Sunday, September 7, 2008

Boggy Creek legend born of faked footprint, carried by imaginations
Houston Chronicle - October 18, 1986
Author: Associated Press

FOUKE , Ark. - Fifteen summers after giant footprints and tales of a creature called the Fouke Monster generated an avalanche of publicity and money in local tills, town officials are convinced it was a hoax.

The excitement began when a farmer found three-toed tracks, size 14EE, on the edge of a soybean field in June 1971.

A carload of Texarkana residents said the monster dashed across U.S. 71 one late spring evening. A deer hunter said she spotted the creature in heavy timber. One man moved his family to another town after what he described as a terrifying encounter with the monster that sent him screaming through a closed door.

Depending on the source, the red-eyed monster was a howling ape, a swamp man or a country cousin of the Abominable Snowman.

The reports captured the imaginations of students, who had monster drawing contests, and one teacher who said the creature should be protected as an endangered species.

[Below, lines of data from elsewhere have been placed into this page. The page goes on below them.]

formula & space group & system & method & volume [Å³/atom] & experiment \\
\hline
Si$_5$Ge$_7$ & C2, no. 5 & - & PET-OMat-S (machine-learned potential) & 20.2 & - \\
TaNbSe5 & Amm2 & at 0.5 GPa & PBEsol & 27.4 & - \\
ordered Ge$_{0.25}$Si$_{0.75}$O$_2$ & P2/m, no. 10 & - & PET-MAD-S 1.6+D3(BJ) (machine-learned potential) & 8.1 & - \\
SiC & P63/mmc & at 4 GPa & rev-vdW-DF2 & 13.2 & SiC (R3m) at ambient pressure: volume = 10.34 Å³/atom (diffraction) \\
NaI & Fm-3m & - & PBEsol & 32.7 & volume = 33.90 Å³/atom (diffraction) \\
SrPbTi$_2$O$_6$ & P4mm, no. 99 & - & SevenNet-l3i5 (machine-learned potential) & 12.8 & - \\
ordered CdSe$_{0.5}$Te$_{0.5}$ & P3m1, no. 156 & - & PET-OMAD-S (machine-learned potential) & 31.1 & - \\
ordered Sr$_{0.5}$Ca$_{0.5}$TiO$_3$ & P4/mmm, no. 123 & - & PBE & 12.0 & - \\
SnMo$_3$Se$_2$Te$_6$ & Imm2, no. 44 & - & rVV10 & 26.5 & - \\
AgBiSeTe & R3m, no. 160 & - & PBEsol & 31.8 & - \\
InNa$_3$O$_2$ & Pmmm, no. 47 & - & LDA & 16.3 & - \\
Nd$_2$FeO$_4$ & I4/mmm, no. 139 & - & CHGNet 0.3.0 (machine-learned potential) & 13.7 & - \\
Mo$_6$RuNi & Pm$\bar{3}$, no. 200 & -4.5% axial strain in the [001] direction & PBEsol & 14.3 & - \\
ordered Si$_{0.5}$Ge$_{0.5}$ & C2/c, no. 15 & at 1.5 GPa & GFN1-xTB (tight binding) & 22.7 & - \\
MnMoP2 & P-6m2 & at 3 GPa & r²SCAN & 13.6 & - \\
rock-salt SrTe & - & biaxially strained by +1.6% in the (001) plane & PBEsol & 37.1 & - \\
WSSe & Pm, no. 6 & biaxially strained by -2.4% in the (001) plane & PET-MAD-S 1.6+D3(BJ) (machine-learned potential) & 18.6 & - \\
villiaumite (NaF) & - & +2% axial strain in the [110] direction & vdW-DF-cx & 13.2 & unstrained NaF (Fm-3m): volume = 12.44 Å³/atom (303 K, diffraction) \\
GdOBr & P4/nmm & -2% biaxial strain in the (001) plane & PBE+D3(BJ) & 20.0 & - \\
ordered Ga$_{0.5}$In$_{0.5}$N & P3m1, no. 156 & - & PBE & 14.1 & - \\
La$_2$PdO$_4$ & Cmce, no. 64 & - & PBE & 15.3 & La2PdO4 (I4/mmm): volume = 14.82 Å³/atom (diffraction) \\
ordered Zr$_{0.5}$Ti$_{0.5}$Ge$_{0.5}$Si$_{1.5}$ & C2, no. 5 & - & PBE & 15.9 & - \\
KHgCl3 & Pm-3m & at 1 GPa & PET-MAD-S 1.6 (machine-learned potential) & 28.4 & - \\
ordered WS$_{0.75}$SeTe$_{0.25}$ & P3m1, no. 156 & at 1.5 GPa & r²SCAN+D3(BJ) & 19.5 & - \\
Ge$_2$N$_2$O & Cmc2$_1$, no. 36 & biaxially strained by +1% in the (001) plane & PET-OMAD-S (machine-learned potential) & 14.1 & unstrained Ge2N2O (Cmc21): volume = 13.68 Å³/atom (diffraction) \\
YGaAlN$_3$ & P3m1, no. 156 & - & PBE & 13.5 & - \\
SnGeSi$_{12}$ & R3m, no. 160 & biaxially strained by -0.75% in the (0001) plane & PET-MAD-S 1.6 (machine-learned potential) & 21.0 & - \\
RbSmNiTe3 & Cmcm & - & PBE & 34.7 & - \\
W$_2$MoSi$_6$ & C222, no. 21 & biaxially strained by +1.2% in the (100) plane & r²SCAN & 13.6 & - \\
RhCo3Al10 & P63/mmc & - & PBE & 14.3 & - \\
Pb$_2$ScTaO$_6$ & P4/mmm, no. 123 & at 8 GPa & PBE & 13.2 & - \\
ordered Mg$_{0.25}$Cd$_{0.25}$Zn$_{0.5}$O & P3m1, no. 156 & - & PET-OMat-S (machine-learned potential) & 13.4 & - \\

Computed values

PET-OMat-S (machine-learned potential) gives Be2SSe [P-4m2] (under 2 GPa) a mean lattice thermal conductivity at 300 K of 88.95 W/(m K), a lattice thermal conductivity across the c axis at 300 K of 97.39 W/(m K), a lattice thermal conductivity along the c axis at 300 K of 72.09 W/(m K) and a mean lattice thermal conductivity at 300 K with a single isotope of each element of 125.6 W/(m K).

PET-MAD-S 1.6+D3(BJ) (machine-learned potential) gives wurtzite zinc telluride [P63mc] a mean lattice thermal conductivity at 300 K of 27.88 W/(m K), a lattice thermal conductivity across the c axis at 300 K of 27.30 W/(m K), a lattice thermal conductivity along the c axis at 300 K of 29.02 W/(m K) and a mean lattice thermal conductivity at 300 K with a single isotope of each element of 29.19 W/(m K). Experiment gives ZnTe (F-43m) a thermal conductivity of 0.18 W/(cm K) (300 K, lattice part). Experiment gives ZnTe (cubic, F-43m) a thermal conductivity of 0.18 W/(cm K), or 18 W/(m K) (300 K).

r²SCAN predicts that PNO [I212121] (remark: doubtful: two programs disagree under PBEsol) has a mean lattice thermal conductivity at 300 K of 59.76 W/(m K) and a mean lattice thermal conductivity at 300 K with a single isotope of each element of 59.83 W/(m K).

PET-OMat-S (machine-learned potential) predicts that BeTe [F-43m] has a mean lattice thermal conductivity at 300 K of 78.25 W/(m K) and a mean lattice thermal conductivity at 300 K with a single isotope of each element of 158.1 W/(m K).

First-principles data

## KTlAgTaSe4 in I222
DFT-HSE06 results
volume: 28 Å³ per atom

## Cs2K2Mg4SbP3 in I4mm, tetragonal
PET-OMat-S (machine-learned potential) results
volume: 30 Å³ per atom

## intermetallic Ag5Al in P4/mmm, tetragonal, P = 3 GPa
MS-B86bl results
volume: 16 Å³ per atom

## In2GaP2As in I-4m2, tetragonal, +1.5% (001) biaxial strain
DFT-PBEsol results
volume: 25 Å³ per atom

## intermetallic NbPtAl2 in P4/mmm, tetragonal, ε_[001] = +1.5%, uniaxial
HISS results
volume: 15 Å³ per atom

## AlSiS3 in P-31m, trigonal
r²SCAN+D4 results
volume: 20 Å³ per atom

## intermetallic Au3AgZn4 in R-3m, rhombohedral, P = 5 GPa
r²SCAN+SOC results
volume: 15 Å³ per atom

## intermetallic TiRhCu in C2/c, monoclinic, +1.5% (010) biaxial strain
DFT-PBEsol results
volume: 14 Å³ per atom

But despite the offer of a $10,000 reward, the Fouke Monster was neither trapped nor photographed.

Virgil Roberts, the mayor of this town of 509 residents 10 miles from Texas and 20 miles from Louisiana, says he believes the monster was 100 percent hype. "I'm convinced beyond any reasonable doubt that was a man-made track," Roberts said. "I feel like somebody walked out in there with stilts on. ... I think they were trying to get attention here. Maybe they thought they could make a little money on it, I don't know," he said.

"I won't say all was intoxicated when they saw it, but some did see something that, well, they saw more than actually was there," he said.

But the monster -generated dollars were real.

Roberts' wife made a plaster cast of the footprint and turned out more than 5,000 miniatures, complete with hand-painted "Greetings From Boggy Creek," and sold them to a distributor for 50 cents each, Roberts said. A low-budget movie starring Fouke residents, "The Legend Of Boggy Creek," made a tidy profit. A book describing an encounter with the monster is still for sale at a hamburger stand in town.

Chief Deputy H.L. Phillips of the Miller County Sheriff's Department said he hasn't taken a monster call in years.

"We don't even keep a file anymore," he said. "A few years ago, someone called and said they'd found a cave along the Sulphur River where the monster was supposedly living. Nothing there. I don't believe in it. But I'd say you don't argue with people who say they've seen it. Many were respectable and responsible folks."